Gastronomy Tenerife

Tenerife is renowned for its traditional Canarian cuisine which combines Spanish recipes with African and Latin American influences. There are some mainland-imported meals, but true original tastes can only be found in the Canarian specialities. Away from the standard Spanish food and the many tourist-oriented international food restaurants in the hotels, there is a genuine local cuisine in Tenerife. However, it is much easier to find a real British pub or a branch of the known fast-food chains than a Canary ‘tipico', usually distinguished by a short menu of soups, stews and grilled fish dishes.

The basis of the typical local cuisine is a variety of fresh vegetables, fruit and fish, generally light meals, easier to digest in a warm climate. Meat usually features as part of a stew and steaks, mostly imported from Spain or South America, are often offered in restaurants catering mainly for tourists.
Still forming an essential part of the island diet is gofio, a sort of flour made from ground and toasted barley, maize and wheat. It is used to thicken soups and sauces or it is stirred into children's milk. It is also made into ice cream and a kind of bread, not unlike Polenta, mixed with oil, salt and sugar.

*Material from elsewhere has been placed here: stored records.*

DFT results

PBEsol+U predicts that Cu₆S₂Se (space group I4/mmm, tetragonal) (remark: without LO-TO splitting) has a highest optical phonon frequency at Γ of 285 1/cm.
PET-MAD-S 1.6 (machine-learned potential) gives the La-Rh-Zn compound LaRh₂Zn₃ (space group P6/mmm, hexagonal) (+2% uniaxial strain along [1-100], other dimensions held) (remark: without LO-TO splitting) a highest optical phonon frequency at Γ of 228 1/cm.
DFT (PBEsol) predicts that CdSnBiSb (space group I212121) (remark: without LO-TO splitting) has a highest optical phonon frequency at Γ of 170 1/cm.
HSE06 hybrid DFT gives the V-Pd compound VPd₂ (space group Immm, orthorhombic) (-2.4% uniaxial strain along [001], other dimensions held) (remark: without LO-TO splitting) a highest optical phonon frequency at Γ of 242 1/cm.
PET-OMat-S (machine-learned potential) predicts that the Hf-Lu-Au compound HfLu₂Au (space group P4/mmm, tetragonal) (remark: without LO-TO splitting) has a highest optical phonon frequency at Γ of 105 1/cm.
HSE06 hybrid DFT predicts that Mg₂Zn₂SSe₃ (space group P3m1, trigonal) (remark: without LO-TO splitting) has a highest optical phonon frequency at Γ of 370 1/cm.
MACE-MPA-0 (machine-learned potential) gives ZrPt6Si4 (space group P-6m2) (remark: without LO-TO splitting) a highest optical phonon frequency at Γ of 405 1/cm.
PBEsol+D3(BJ) gives CsNa₂P (cesium sodium phosphide) (space group Pmmn, orthorhombic) (remark: without LO-TO splitting) a highest optical phonon frequency at Γ of 252 1/cm.
PET-OMAD-S (machine-learned potential) gives SiGe₇ (space group P4̄m2, tetragonal) (remark: without LO-TO splitting) a highest optical phonon frequency at Γ of 381 1/cm.
DFT (PBEsol) predicts that Rb2AgInF6 (space group Fm-3m) (remark: without LO-TO splitting) has a highest optical phonon frequency at Γ of 491 1/cm.
DFT (PBEsol) gives the Ta-Ni-Al compound Ta₂NiAl₃ (space group P6₃/mmc, hexagonal) (remark: without LO-TO splitting) a highest optical phonon frequency at Γ of 552 1/cm.
HISS predicts that ScMnAsO (space group P4/nmm, tetragonal) (+1% biaxial strain in the (001) plane) (remark: without LO-TO splitting) has a highest optical phonon frequency at Γ of 489 1/cm.
r2SCAN+D3(BJ) predicts that Gd₂In₂Se₅S (space group Cm, monoclinic) (remark: without LO-TO splitting) has a highest optical phonon frequency at Γ of 280 1/cm.
HSEsol predicts that SrCaMgGa (space group F-43m) (remark: without LO-TO splitting) has a highest optical phonon frequency at Γ of 192 1/cm.
MACE-MPA-0 (machine-learned potential) gives the Rh-Fe compound Rh₄Fe (space group I4/m, tetragonal) (remark: not the ground state; without LO-TO splitting) a highest optical phonon frequency at Γ of 199 1/cm.
HSE06 hybrid DFT predicts that 2H-Au (-0.5% uniaxial strain along [11-20]) (remark: doubtful: the k-mesh, or the interpolation on it, may be too coarse; without LO-TO splitting) has a highest optical phonon frequency at Γ of 143 1/cm.
DFT (PBEsol) gives weberite-type La3TaO7 (space group Cmcm) (-1% uniaxial strain along [010]) (remark: without LO-TO splitting) a highest optical phonon frequency at Γ of 838 1/cm.
r2SCAN+D3(BJ) predicts that HgB2C8N8 (space group P-3m1) (-3% biaxial strain in the (0001) plane) (remark: without LO-TO splitting) has a highest optical phonon frequency at Γ of 2348 1/cm.
r2SCAN meta-GGA gives CdSnP₂ chalcopyrite (remark: without LO-TO splitting) a highest optical phonon frequency at Γ of 345 1/cm.
r2SCAN meta-GGA gives TiCoGe (titanium cobalt germanide) (space group P6̄2m, hexagonal) (+1.2% biaxial strain in the (0001) plane) (remark: doubtful; without LO-TO splitting) a highest optical phonon frequency at Γ of 312 1/cm.
PET-OMat-S+D3(BJ) (machine-learned potential) gives Rb₂Na₂MgZn₃As₄ (space group Fmm2, orthorhombic) (at 1.5 GPa) (remark: without LO-TO splitting) a highest optical phonon frequency at Γ of 312 1/cm.
PET-OMat-S (machine-learned potential) predicts that Cd₃FeCu₂O₆ (cadmium iron copper oxide) (space group C2/m, monoclinic) (remark: without LO-TO splitting) has a highest optical phonon frequency at Γ of 561 1/cm.
PET-OMAD-S (machine-learned potential) gives LaPtGaN (lanthanum platinum gallium nitride) (space group P4/nmm, tetragonal) (remark: without LO-TO splitting) a highest optical phonon frequency at Γ of 632 1/cm.
HSE06 hybrid DFT gives Fr₂Tl₂I₃Br (space group Pm, monoclinic) (remark: without LO-TO splitting) a highest optical phonon frequency at Γ of 69 1/cm.
PBEsol+D3 gives Zn₂OCl₂ (space group P3̄m1, trigonal) (remark: without LO-TO splitting) a highest optical phonon frequency at Γ of 402 1/cm.
r2SCAN meta-GGA predicts that MgGa2S4 (space group P-42m) (remark: without LO-TO splitting) has a highest optical phonon frequency at Γ of 358 1/cm.
HSE06 hybrid DFT predicts that MgAg₂SnSe₄ (magnesium silver tin selenide) (space group I4̄2m, tetragonal) (+0.5% biaxial strain in the (100) plane) (remark: without LO-TO splitting) has a highest optical phonon frequency at Γ of 279 1/cm.
r2SCAN meta-GGA gives the V-Pd-Zn compound VPd₂Zn (space group P4/mmm, tetragonal) (on the lattice of VNi2Zn) (remark: without LO-TO splitting) a highest optical phonon frequency at Γ of 370 1/cm.
HSE06 hybrid DFT gives the Ta-Mn-Ru compound TaMn₄Ru (space group F4̄3m, cubic) (remark: without LO-TO splitting) a highest optical phonon frequency at Γ of 380 1/cm.
r2SCAN meta-GGA gives Nb11Os (space group Immm) (at 12 GPa) (remark: without LO-TO splitting) a highest optical phonon frequency at Γ of 260 1/cm.
DFT (PBEsol) predicts that Cs₂MoO₂S₂ (space group C2/c, monoclinic) (remark: without LO-TO splitting) has a highest optical phonon frequency at Γ of 870 1/cm.
r2SCAN meta-GGA predicts that the Ti-Co compound Ti₂Co (space group I4/mmm, tetragonal) (at 8 GPa) (remark: without LO-TO splitting) has a highest optical phonon frequency at Γ of 365 1/cm.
DFT results

Within r2SCAN with HSE06 band edges, the amorphous Al2O3–Al3Ti interface (remark: a learned potential made the glass; doubtful) is found to have a p-type barrier height of 4.581 eV.
Within r2SCAN with HSE06 band edges, the amorphous SiO2–NbZr interface (remark: a learned potential made the glass; doubtful) is found to have a p-type barrier height of 5.432 eV.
Simulation summary

Q: What does r2SCAN give for orthorhombic CrRuAs<sub>2</sub> (Pmn2<sub>1</sub>)?
A: The energy of formation is -0.35 eV per atom.

Task: estimate the r2SCAN result for Na2CdSi2S6 (Cc).
Answer: energy of formation -1.02 eV per atom

Q: What does r2SCAN give for HfZr2Pd4As4 (Pm)?
A: The energy of formation is -0.91 eV per atom.

Q: What does r2SCAN give for orthorhombic Y<sub>2</sub>IrPtGa<sub>4</sub> (Amm2)?
A: The energy of formation is -0.93 eV per atom.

DFT results

We ran HSE06+D4 on In2CS (P3m1) and found that its calculated band gap E_g is 0.47 eV.
When NbP2Ta (No. 25) is calculated with DFT-PBEsol, the mean atomic volume is 15.5 Å³/atom.
When a (010) film of InN2Sc (about 9 Å thick, with Y for the outermost Sc) is calculated with DFT-HSE06, the ionization potential is 4.01 eV.
When Al10GaInN6P6 (No. 1) is calculated with DFT-PBEsol, the theoretical density is 3.300 g cm⁻³, the mean nearest-neighbour distance is 2.067 angstrom, the length of lattice vector a is 6.637 angstrom, the b lattice parameter is 6.966 angstrom, the unit cell dimension c is 9.206 angstrom and the mean interatomic distance between gallium and its 4 nearest neighbouring atoms is 2.161 angstrom.
When Al4AsP2Sb (No. 6) is calculated with SCAN (remark: doubtful: it includes the strain energy of another functional's geometry), the enthalpy of mixing ΔH_mix from the R3m end members Al2PAs and Al2PSb is 13.15 meV per atom.
We ran DFT-PBEsol on C2NbTi (No. 123) and found that its G_H is 221.9 GPa, its E_VRH is 532.7 GPa, its Poisson's ratio (Hill) is 0.200, its longitudinal wave speed c_L in a polycrystal is 9.533 km s⁻¹, its polycrystalline transverse sound velocity is 5.836 km s⁻¹ and its Debye temperature from elastic wave velocities is 876.0 K.
When a neutral Ga vacancy defect (site 5 of 5) in Ga5InN6 (No. 156) (36-atom cell) is calculated with DFT-HSE06 (remark: doubtful), the calculated widest band gap in the vicinity of the Fermi level is 0.713 eV.
When a sheet of PdS4Se2Ta2 (No. 12) (1 layer) is calculated with DFT (LDA), the calculated band gap E_g is 0.00 eV.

Also, try the Papas Arrugadas (wrinkled potatoes), one of the best-known dishes. It consists of potatoes boiled with their skin in seawater. But, their real taste comes from the mojos (sauces), usually two olive oil based sauces: the mojo picón (spicy sauce) and the mojo verde (green sauce). Not to be missed at all, is the local goat cheese (from Guía), which is invariably good.

If you like fish, you will love Tenerife! Among the most typical regional recipes are caldereta de pescado (a kind of fish soup) and ‘Sancocho Canario’, the most typical of all Canary dishes, which is a salt fish and potato stew served with papas arrugadas, gofio and mojo sauce. You will find a wide variety of international recipes of fish and seafood, too.

Among vegetarian dishes potaje de berros, a watercress soup, and sopa de garbanzas, a hotpot with chickpeas, are perhaps the best known. But make sure that there are not any pieces of bacon or pork meat in these soups, as they are often prepared like this.

The most typical dessert is bienmesabe (literally: ‘it tastes good to me’), a mixture of honey, almond cream, eggs and rum. Besides that, you have a wide choice of tropical fruits, like mangoes, avocado and papaya. Platanos fritos (fried bananas) are also in great demand. The marzipan pralines from Tejeda and the biscuits and meringues from Moya close this chapter.